Dear Jens and IEists:

 ----- Original Message -----
From: Jens Elmegaard Rasmussen <jer at cphling.dk>
Sent: Wednesday, May 26, 1999 7:52 AM

>>>> Pat asked:

>>>>>> Why cannot su:nu{'}- + -y yield su:nu:{'} with compensatory lengthening?

>>>> Jens responded:

>>>>> There is no such rule. In one instance, a stem amu- got segmented off
>>>>> by a funny analogy in the inflection of the pronoun asau 'that one'
>>>>> (acc.sg.M amu-m) and was used in the formation of a pl. with /-y/, this
>>>>> giving ami:, not **amu:.

>>>> Pat responded:

>>>> I think it is dangerous to assume that combinatory rules have acted
>>>> identically at different periods, do you not?

>> Jens objected:

>>> Sure, but you were using completely unknown rules.

>> Pat rejoinds:

>> Since when is compensatory lengthening "unknown"?

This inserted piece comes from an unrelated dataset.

Machine-learning estimates, not calculations

With ML-estimated HSE06 hybrid DFT, we obtain for Ag on B's site next to Be on B's site in BN [F-43m] (remark: shallow levels aren't counted) a donor level (0/1+) above Ev of 0.17 eV. Calculations on the Be interstitial complexed with the Co interstitial (Be_i–Co_i) in silicon with ML-estimated HSE06 hybrid DFT yield a binding energy of the complex for Be_i× + Co_i× ⇌ (Be_i–Co_i)× (> 0 is attractive) of 0.59 eV. Calculations on a Be-for-Al substitution complexed with the H interstitial (Be_Al–H_i) in α-alumina [No. 167] with estimated HSE06 hybrid DFT yield a binding energy of the complex for Be_Al• + H_i• ⇌ (Be_Al–H_i)•• (> 0 is attractive) of 0.38 eV. With estimated HSE06 hybrid DFT, we obtain for a Mn-for-Al substitution complexed with a missing N atom (MnAl–VN) in aluminum nitride a binding energy of the complex for Mn_Al× + v_N• ⇌ (Mn_Al–v_N)• (> 0 is attractive) of 0.96 eV. Calculations on N_i diffusion in beryllium oxide [No. 186] (wurtzite, q=+3) with ML-r2SCAN meta-GGA yield a migration barrier of 2.17 eV. Calculations on an As-for-Hf substitution complexed with a F-for-O substitution (AsHf–FO) in HZO [No. 7] (an ordered alloy) with ML-HSE06 hybrid DFT (remark: shallow levels aren't counted) yield a transition level (0/2+) above Ev of 3.23 eV. Calculations on an In-for-Ga substitution complexed with a Si-for-O substitution (InGa–SiO) in beta-gallium oxide with ML-predicted HSE06 hybrid DFT (remark: shallow levels aren't counted) yield a transition level (2+/4+) above Ev of 2.12 eV. With ML-HSE06 hybrid DFT, we obtain for a Lu-for-Hf substitution complexed with a Sn-for-Hf substitution (LuHf–SnHf) in monoclinic hafnium oxide [No. 14] a binding energy of the complex for neutral defects (> 0 is attractive) of 0.15 eV. With ML-HSE06 hybrid DFT, we obtain for a missing O atom complexed with the F interstitial (v_O–F_i) in α-quartz silica [No. 154] a binding energy of the complex for v_O× + F_i′ ⇌ (v_O–F_i)′ (> 0 is attractive) of 0.49 eV. Calculations on a Mo-for-C substitution complexed with a Se-for-Si substitution (MoC–SeSi) in 3C-silicon carbide with estimated HSE06 hybrid DFT yield a binding energy of the complex for EF at the CBM (> 0 is attractive) of 1.42 eV. With estimated HSE06 hybrid DFT, we obtain for a Ca-for-W substitution complexed with a Mo-for-W substitution (CaW–MoW) in 2H-tungsten diselenide (remark: shallow levels aren't counted) a double acceptor level (2-/1-) above Ev of 0.74 eV. With ML-HSE06 hybrid DFT, we obtain for a Hf-for-Zr substitution complexed with the Be interstitial (Hf_Zr–Be_i) in baddeleyite (zirconia) a binding energy of the complex for Hf_Zr× + Be_i× ⇌ (Hf_Zr–Be_i)× (> 0 is attractive) of 0.05 eV.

> I meant "completely unknown for the language concerned", which of course
> is what matters. I don't believe such a compensatory lengthening rule has
> ever been known for Sanskrit. If you assume -uy > -u: in Sanskrit, it is
> your task to demonstrate that there is such a "rule", meaning that the
> same change occurs in other cases where -u- and final -y meet. It would be
> an interesting discovery if you have examples to show that (for Sanskrit,
> mind you).

Pat responds:

Gee, Jens, I thought you knew about IE *ai -> Sanskrit [e:], or is that not
a lengthened vowel?

>>>> Pat responded:

>>>> Sorry, I cannot accept the idea that laryngeals still functioning in
>>>> Sanskrit made yuge{'} sandhi-resistant.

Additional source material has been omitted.